> [WHAT IS REQUIRED]:
Lines outside the range are not wanted. Give again exactly the lines between the line holding "400 °C: 6.4" and the line holding "functional: transition-state theory", inclusive, from the listing below.

--------------------------------

Calculated properties

interstitial vanadium inside the layer in free-standing monolayer 2H-MoSe2
functional: rev-vdW-DF2
remark: not checked against measurements
defect formation energy in the neutral charge state, with the V chemical potential set by bcc V: 2.77 eV

V_O near the interface of HfO$_2$/SiO$_2$ on Si$_{0.75}$Ge$_{0.25}$(001) pseudomorphically strained to Si, 0.3 Å into the Si0.75Ge0.25 from interface 1, the upper (001) face of Si0.75Ge0.25 against SiO2, total charge 0, reaction: Si-Si + HF → Si-F + H-Si
functional: RPBE + transition-state theory with a kT/h prefactor
remark: one path at one site in one model; not checked against measurements
log10(k$_{forward}$ [s⁻¹]), ZPE included, at 125 °C: 1.5
log10(k$_{forward}$ [s⁻¹]), ZPE included, at 400 °C: 6.4
log10 of the backward rate constant in s⁻¹, including ZPE correction, at 125 °C: -6.2
log10 of the backward rate constant in s⁻¹, including ZPE correction, at 400 °C: 1.9

H-covered Ge(001)-2×1, with its top layer of Si, band of the bend of SiH bonded to two Ge (the higher in wavenumber of 2 such; one mode per cell) at the reacting site after the step H* + H* → H2(g) (with both atoms from the first of two neighbouring top atoms that aren't dimerised (SiH-H and SiH-H); each site atom also has an outer H), 2.6 nm² cell
functional: r²SCAN+rVV10
remark: not checked against measurements; this method's intensities are noisy on Si and Ge, and weak ones by twofold or more; the product may have lower forms
surface-normal component of the infrared intensity per cell: 0.3 km/mol

clean ruthenium (0001) surface, reaction MoCl5 → MoCl4* + Cl* at a full inhibitor layer of trimethoxy(propyl)silane (bound by Si(nPr)(OMe)3 → SiC6H15O3* + ½ H2; 1.9 per nm²), less one molecule per cell,, 1.57 nm² cell, gas at 10 Pa
functional: transition-state theory on rev-vdW-DF2//r²SCAN+rVV10
remark: not checked against measurements; with estimated vibrations
Arrhenius E$_a$ of the reaction from the adsorbed state at 400 °C: 0.22 eV
decadic logarithm of the rate coefficient in s⁻¹ for reaction out of the adsorbed state at 400 °C: 11.5
base-10 logarithm of the per-site forward rate in s⁻¹ at 400 °C, assuming no reverse reaction: 4.1

a free-standing (101) film of 6 cation layers cut from polar orthorhombic (Pca21) HfO2, polar axis c, bare
functional: LDA on r²SCAN+rVV10 geometries
remark: not checked against measurements
bulk energy of the parent phase with respect to monoclinic P21/c bulk: 48.6 meV per cation

the reaction SiBrCl3* → SiCl3* + Br* on Si-terminated TaSi2(10-12)
functional: RPBE//rev-vdW-DF2
remark: the reactant is unbound in this method, so this means little
activation barrier relative to the adsorbed reactant: 0.65 eV

bare NiSi(010), in the setting Pnma, whose b is the shortest axis, Cl atom (bonded to Al, and to Si of the surface) of intact adsorbed AlMe2Cl, coverage 0.89 per nm²
functional: r²SCAN+rVV10
remark: the thin slab distorts; the surface is metastable, as it has a lower form; at best metastable, as a reacted form is lower
Cl-Al bond distance: 2.46 angstrom
Cl–Si bond length to the surface: 2.23 angstrom
z coordinate relative to the highest non-hydrogen atom of the slab without adsorbate: 2.1 angstrom

columbium (#229), He interstitial at the (112) CTB, after sliding sideways from the ideal structure
functional: DFT-r2SCAN
remark: not checked against measurements; may not be converged with the cell's size
E$_{seg}$ at the most favorable fault site, negative for attraction to the fault: 0.092 eV
minimum segregation energy among sites near the fault, negative if attractive: 0.067 eV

DFT results

Task: estimate the rev-vdW-DF2 result for monoclinic nickel hexathiohypodiphosphate (NiPS3) (C2/m, monoclinic) (+2% [100] uniaxial strain).
Answer: hole mass (harmonic mean over directions) 0.754 m_e, largest spin moment on one atom 1.046 μB, energy relative to the unstrained cell 2.793 meV/atom and uniaxial stress, positive in tension 2.553 GPa
Experiment gives unstrained NiPS3 (monoclinic layered honeycomb, C2/m) an ordered moment of 1.05 μB (for Ni, quoted from earlier experiment).

Task: estimate the LAK result for PdSBr (C2/m).
Answer: hole mass (harmonic mean over directions) 1.716 m_e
{"compound": "SnSi6", "space_group": "#11", "method": "DFT (r2SCAN)", "ρ [g/cc]": 3.12, "E_hull (compound itself excluded from the hull) [meV per atom]": 60, "E_coh [eV atom⁻¹]": 4.41, "DOS(E_F) [per eV per atom]": 0.06}
{"compound": "half-Heusler IrTiSb", "method": "derived from VASP (r2SCAN) and from the RPA on formation and cohesion (on r2SCAN's orbitals)", "abs(ΔE_f(RPA) − ΔE_f(DFT)) [eV atom⁻¹]": 0.09}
Computed values

Calculations on MoOCl4 adsorbed on a full inhibitor layer of butylphosphonic acid (bound by BuPO3H2 + OH* → PC4H10O3* + H2O; 3.4 per nm²) on amorphous SiO2 with 4.1 OH/nm² (cell footprint 1.45 nm², gas pressure set to 10 Pa) with transition-state theory on rev-vdW-DF2//r2SCAN+rVV10 (remark: not checked against measurements; one patch of a glass that a learned potential made; the slab has a lower form; with estimated vibrations) yield a log10(equilibrium coverage) of the molecularly adsorbed species at 400 °C, as a fraction of sites and with reactions neglected of -9.3.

orthorhombic GaB2Sb3 (Imm2) was studied in DFT-PBEsol, where its mean atomic volume equals 21.0 Å3/atom.
Within DFT (LDA), Sn7Si2C (R3m) (remark: doubtful: it includes the strain energy of another functional's geometry) is found to have a ΔHf of 0.56 eV/atom.
Within hybrid DFT (HSE06), tetragonal In4Al2Sb3As3 (P-4m2) (remark: doubtful) is found to have an imaginary part of the refractive index at 589 nm of 0.644.
Within DFT-PBEsol, tetragonal CuAl3In2Se8 (P-4) (remark: without LO-TO splitting) is found to have a highest-frequency Γ mode without LO–TO splitting of 387 1/cm.
Measurements on unstrained Zr5Al3 (W5Si3 type, I4/mcm) find a = 11.049, c = 5.396 Å. Measurements on unstrained Zr5Al3 (phase not stated) find a density of 5.392 g/cm³ (X-ray density). Within DFT (r2SCAN), Zr5Al3 (I4/mcm) (-0.75% uniaxial strain along [001]) is found to have a lattice parameter a of 11.08 Å, a unit-cell parameter c of 5.349 Å, a crystal density of 5.432 g/cm^3, a mean nearest-neighbour distance of 2.839 Å, a d_min(Al–first shell) of 2.675 Å and a maximum first-shell Al–neighbour separation r_max of 3.122 Å.
Within DFT-PBEsol, rhombohedral GaAl2B2As5 (R3m) is found to have a mean atomic volume of 19.1 Å3/atom.
monoclinic MgAg2MnO4 (P2/m) ((001)-plane biaxial strain: -0.75%) was studied in hybrid DFT (HSE06), where its maximum local spin moment equals 2.795 μB, its elastic strain energy equals 1.119 meV atom⁻¹ and its avg. in-plane stress (+ = tension) equals -2.055 GPa.
Within DFT (LDA), monoclinic LaBiO3 (C2/m) is found to have a calculated Eg^dir of 2.696 eV.
Within DFT-PBEsol, rhombohedral GeSi4C2 (R3m) is found to have a density of states within about 0.4 eV of the Fermi energy of 0.211 states/eV per atom.
Within RPA@r2SCAN, rhombohedral SrCaSSe (R3m) (remark: doubtful: it includes the strain energy of another functional's geometry) is found to have a ΔHf of -2.42 eV/atom.
trigonal Cr2AsTe6 (P-31m) was studied in DFT (LDA), where its net spin moment equals 0.47 μB per atom.
Within DFT (r2SCAN), tetragonal Cs2RuCl5Br (I4mm) (uniaxial [100] strain of +1.5%, laterally clamped) is found to have a net spin moment of 0.22 μB per atom.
First-principles data

monoclinic SiO2 in P2_1/c, no. 14, -0.75% biaxial strain in the (100) plane by r2SCAN meta-GGA => static dielectric constant 4; vs experiment: unstrained SiO2 (amorphous, silica glass): static permittivity = 3.8 (298 K)
tetragonal Mo2IrRh in P4/mmm, no. 123, +1.6% biaxial strain in the (001) plane by DFT (PBEsol) => minimum optical phonon frequency ω_min at the Γ point (imaginary modes negative) 121.3 cm⁻¹
Be2Zn3SSe4 in R3m, at 2 GPa by SevenNet-0 (machine-learned potential) => volume 20 Å³ per atom
Ta3Mo2WB6 in C2 by PET-OMat-S (machine-learned potential) => ΔEf -0.6 eV/atom
MgP3 in R-3m by HSE06 hybrid DFT (remark: doubtful: it includes the strain energy of another functional's geometry) => ΔEf -0.2 eV/atom
tetragonal ordered Cd0.5Zn0.5O in P-4m2, no. 115 by r²SCAN+rVV10 => volume 14 Å³ per atom
orthorhombic BeZnSe2 in Pna2_1, no. 33, at 6 GPa by r2SCAN meta-GGA (remark: without LO-TO splitting) => highest optical phonon frequency at Γ 561 cm⁻¹
CsSrInBr6 in P312 by DFT (PBEsol) (remark: doubtful) => hole effective mass (harmonic mean over directions) 9.069 m₀
rhombohedral Sc2InAlN4 in R3m, no. 160 by DFT (PBEsol) => c13 99.26 GPa, c33 439.0 GPa, c44 121.1 GPa, VRH Poisson's ratio 0.238, aggregate compressional wave velocity VP 8.427 km s⁻¹, aggregate shear-wave velocity VS 4.942 km s⁻¹
hexagonal BaCaBiH in P-6m2, no. 187 by r2SCAN meta-GGA => theoretical bandgap 1.0 eV
InGaN2 in I-42d, -1% biaxial strain in the (001) plane by CHGNet 0.3.0 (machine-learned potential) => volume 14 Å³ per atom
tetragonal LaRu2SiAs in I4mm, no. 107, +1% biaxial strain in the (001) plane by HISS => volume 18 Å³ per atom
tetragonal AgAl in P4_2/mmc, no. 131 by optPBE-vdW => volume 17 Å³ per atom; vs experiment: AgAl (R-3m): volume = 17.18 Å³/atom (diffraction)
cubic SrYIr4 in F-43m, no. 216 by DFT (PBEsol) => volume 18 Å³ per atom
cubic Pt7Mg in Fm-3m, no. 225 by r2SCAN meta-GGA => density 18.97 g cm⁻³, mean nearest-neighbor separation 2.781 Å, a-axis lattice constant 7.866 Å, average distance from the Mg site to its 12 nearest neighbors 2.781 Å; vs experiment: a = 7.824 Å (cubic)
tetragonal LaAlPb in I4_1md, no. 109 by DFT-LDA => volume 27 Å³ per atom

We ran r2SCAN+rVV10 on Ge2S3Se [Pm] (+2% biaxial strain in the (100) plane) and found that its theoretical electronic band gap is 0.51 eV.
When VMnIrNi [Pmmm] (uniaxial [100] strain of -2%) is calculated with r2SCAN+rVV10 (remark: doubtful), the net magnetization is 0.59 μB/atom.
When CsKS [R$\bar{3}$m] is calculated with DFT-r2SCAN, the volume is 39.6 A^3/atom.
We ran RS-DDH on He [Pm$\bar{3}$n] and found that its theoretical direct band gap is 24.20 eV.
According to Stillinger-Weber (force field), Hg3Zn5S5Se3 in P3m1 (remark: without LO-TO splitting) has a highest Γ-point phonon frequency of 449 1/cm.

| Crystal | Space group | Case | Method | Remark | Result |
|---|---|---|---|---|---|
| Hf4SbAs2P | P-6m2 | Sb-site Bi, on 1 of 4 sublattice sites | PET-OMat-S (machine-learned potential) | - | substitution energy E_sub 0.86 eV |
| layered perovskite potassium tetrafluoronickelate | - | (001) surface, 6.5 Å thick film | DFT-HSE06 | not the ground state | net spin moment 0.29 μB per atom |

the (10-10) rosiaite-type SrSb2O6 surface (a half-occupied layer of SrO2 termination above Sb, from the bulk band edges) was studied in r2SCAN meta-GGA, where its CBM depth below vacuum equals 3.3 eV. Within r2SCAN meta-GGA, the (11-2) surface of Tm2Al3Si2 (C2/m) (ending in Si over Tm2Al3) is found to have a shift of the outer Si atoms toward the vacuum, relative to the slab midplane of 0.08 angstrom.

--------------------------------

> [EXPECTED OUTPUT]:
log10(k$_{forward}$ [s⁻¹]), ZPE included, at 400 °C: 6.4
log10 of the backward rate constant in s⁻¹, including ZPE correction, at 125 °C: -6.2
log10 of the backward rate constant in s⁻¹, including ZPE correction, at 400 °C: 1.9

H-covered Ge(001)-2×1, with its top layer of Si, band of the bend of SiH bonded to two Ge (the higher in wavenumber of 2 such; one mode per cell) at the reacting site after the step H* + H* → H2(g) (with both atoms from the first of two neighbouring top atoms that aren't dimerised (SiH-H and SiH-H); each site atom also has an outer H), 2.6 nm² cell
functional: r²SCAN+rVV10
remark: not checked against measurements; this method's intensities are noisy on Si and Ge, and weak ones by twofold or more; the product may have lower forms
surface-normal component of the infrared intensity per cell: 0.3 km/mol

clean ruthenium (0001) surface, reaction MoCl5 → MoCl4* + Cl* at a full inhibitor layer of trimethoxy(propyl)silane (bound by Si(nPr)(OMe)3 → SiC6H15O3* + ½ H2; 1.9 per nm²), less one molecule per cell,, 1.57 nm² cell, gas at 10 Pa
functional: transition-state theory on rev-vdW-DF2//r²SCAN+rVV10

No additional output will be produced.